Optional aiohttp ClientSession for HTTP requests. If not provided, a session will be created and managed internally.
task
str
default:"transcribe"
Task to perform ("transcribe" or "translate").
chunk_level
str
default:"segment"
Level of chunking ("segment").
version
str
default:"3"
Version of the Wizper model to use.
sample_rate
int
default:"None"
Audio sample rate in Hz. When None, uses the pipeline’s configured sample rate.
params
FalSTTService.InputParams
default:"None"
deprecated
Configuration parameters for the Wizper API. Deprecated in v0.0.105. Use settings=FalSTTService.Settings(...) instead.
settings
FalSTTService.Settings
default:"None"
Runtime-configurable settings for the STT service. See Settings below.
ttfs_p99_latency
float
default:"FAL_TTFS_P99"
P99 latency from speech end to final transcript in seconds. Override for your deployment.

Settings

Runtime-configurable settings passed via the settings constructor argument using FalSTTService.Settings(...). These can be updated mid-conversation with STTUpdateSettingsFrame.
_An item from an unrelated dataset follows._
According to PBEsol, trigonal BaSi2 (space group P-3m1) (-2.25% biaxial strain in the (11-20) plane, other dimensions held) has a theoretical energy gap of 0.0 eV. As measured, unstrained BaSi2 (orthorhombic) has a band gap of 1.3 eV (polycrystal, resistivity vs temperature).
According to HSE06, WMoN (space group C2/m) has a theoretical energy gap of 0.0 eV.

See Service Settings for details.
ParameterTypeDefaultDescription
modelstrNoneSTT model identifier. (Inherited from base STT settings.)
languageLanguage | strLanguage.ENLanguage of the audio input. (Inherited from base STT settings.)

Usage

Basic Setup

from pipecat.services.fal.stt import FalSTTService

stt = FalSTTService(
    api_key=os.getenv("FAL_KEY"),
)

With Custom Parameters

from pipecat.services.fal.stt import FalSTTService
from pipecat.transcriptions.language import Language

stt = FalSTTService(
    api_key=os.getenv("FAL_KEY"),
    task="transcribe",
    version="3",
    settings=FalSTTService.Settings(
        language=Language.ES,
    ),
)

Translation Mode

stt = FalSTTService(
    api_key=os.getenv("FAL_KEY"),
    task="translate",
    settings=FalSTTService.Settings(
        language=Language.FR,
    ),
)
The InputParams / params= pattern is deprecated as of v0.0.105. Use Settings / settings= instead. See the Service Settings guide for migration details.

Notes

  • Segmented processing: FalSTTService inherits from SegmentedSTTService, which buffers audio during speech (detected by VAD) and sends complete segments for transcription. This means it does not provide interim results — only final transcriptions after each speech segment.
  • Translation support: Set task="translate" to translate audio into English, regardless of the input language.
  • Wizper versions: The version parameter selects the underlying Whisper model version. Version "3" is the default and recommended for best accuracy.